Textbook:  There is no official textbook for the course.  Lectures will be based on material from a variety of sources, including on-line tutorials and surveys.

Grading: The course grade will be based on homework assignments, and a final project.

Homework Assignments 50%
Final Project 50%

Policy for Homework Assignments: Homework will be posted on the course web page, and will be due periodically througout the semester. Assignments will be collected at the beginning of class on the day that they are due, so please be prepared to turn in your homework at that time.  Each assignment will be graded.  Late/missed assignments will receive a grade of zero.  In computing a student’s overall homework score the two lowest assignment scores will be dropped.  Students are allowed to work on the homework assignments with other students, but each student should prepare the final version of his/her assignment on their own.

Classroom Protocol: Please show up on time, as late arrivals tend to disturb those already present.  Reading of newspapers and the use of laptops, tablets, and phones, is not permitted during class.

Specific Prerequisites:

Statistics: Sample vs. population quantities.  Basic understanding of statistical inference, in particular, maximum likelihood estimation and the method of moments.

Real Analysis: Infima and suprema, limits, continuous functions, integration and differentiation of functions of several variables, Taylor series, convexity.

Probability: Joint and conditional densities and probability mass functions.   Definition and basic properties of expectations, variance, covariance, correlation.  Basic discrete and continuous distributions and their properties.  Inequalities: Jensen, Markov, Chebyshev, Hoeffding, and Bernstein.

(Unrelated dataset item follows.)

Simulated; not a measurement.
{"material": "W on AlN(10-10)", "family": "contacts to nitride semiconductors", "design": {"semiconductor": "AlN", "face": "(10-10)", "contact": "W"}, "name": "W on AlN(10-10)", "semiconductor": "AlN", "semiconductor_face": "(10-10)", "contact": "W", "contact_structure": "bcc", "contact_space_group": "Im-3m", "spin": "none, so any magnetic order is left out", "terminating_element": null, "segregated_element": null, "method": "Periodic cells of alternating semiconductor and contact, each with two interfaces and its own orientation of the contact, which takes the strain. The learned potential PET-MAD chose each cell's endings and arrangement. Our DFT code then relaxed all but the semiconductor's middle in r²SCAN (PAW, 480 eV). A barrier joins r²SCAN's Fermi level to the bulk's HSE06 band edges through the electrostatic potential in that middle, with spin–orbit coupling in the valence edge. It and the interface energy are means of the cell's two interfaces. The interface energy is against the bulk semiconductor and the strained contact, whose strain energy is the learned potential's, at the chemical potentials given, which are in the middle of any range that is left free, and against the pure element for any added atoms. That with no reservoir has each cell at the potentials that favour it least, of those that the two crystals allow. A relaxation has settled once its forces are under 0.12 eV/Å and the next step promises under 0.03 eV, or once they are under 0.35 eV/Å and two steps have gained under 0.03 eV.", "check_against_measurements": {"summary": "This method failed its comparison with measurements on such contacts. Against published electron barriers of 13 contacts on GaN and AlN, it was 1.16 eV off (root mean square), though studies of n-type and p-type layers differ by more than that among themselves. Within one study, the difference between two contacts was 1.00 eV off, which is worse than the 0.42 eV of predicting none. AlGaN₂, BN, most compounds and interface energies are unchecked. That comparison came before the search was made to favour stoichiometric faces, and a rerun of most of its cases was still worse than predicting none. The calculated gaps of GaN and AlN are 3.15 and 5.61 eV, against a measured 3.43 (Liu et al., MRS Proceedings) and 6.02 (Physical Review B 82, 075208, 2010). So these values are this method's, and aren't known to be a real contact's.", "properties": {}}, "notes": ["with one cell, the barrier is that of the arrangement found, and another search could give a different one", "every interface is clean and at 0 K; the search lets the outer 3 to 4 Å of each crystal mix, which for a reactive metal can take up most or all of the contact, as that may be only 11 Å thick", "the search is short and can miss the lowest arrangement, and the barriers have no image lowering or band bending", "the k-mesh is shifted to leave out the zone's centre, so states at a band's very edge aren't sampled; a negative barrier means that the Fermi level lies in the band, and its size is rough", "VASP supplied the band edges'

Linear algebra: Vector spaces, dimension, subspaces, matrix addition and multiplication, determinant and trace, inverse, eigenvectors, eigenvalues, symmetric matrices, non-negative and positive definite matrices, rank.

Tentative Syllabus

Big Picture

Unsupervised vs. Supervised Learning

Close connections between learning methods and optimization problems

Importance and pervasiveness of convexity

Notions of complexity for a family of models,relations between complexity and inference

Sparsity and regularization

Primary Material

Overview of principal component analysis and singular value decomposition

Clustering and community detection: k-means, hierarchical clustering, spectral clustering

Convex sets and functions

Johnson-Lindenstrauss lemma

Classification: Bayes risk and Bayes rule, nearest neighbor rules, classification trees

Empirical risk minimization (ERM): Rademacher complexity, shatter coefficients and

VC dimension, error bounds

Support vector machines (SVM) and kernel machines

Boosting and bagging

Compressed sensing

Online learning and prediction: exponential weighting

Other Material

Graphical models

Variational inference

Penalized regression and the LASSO

First order methods for minimizing smooth convex functions

Stochastic approximation


Honor Code: Students are expected to adhere to the UNC honor code at all times. Violations of the honor code will be prosecuted.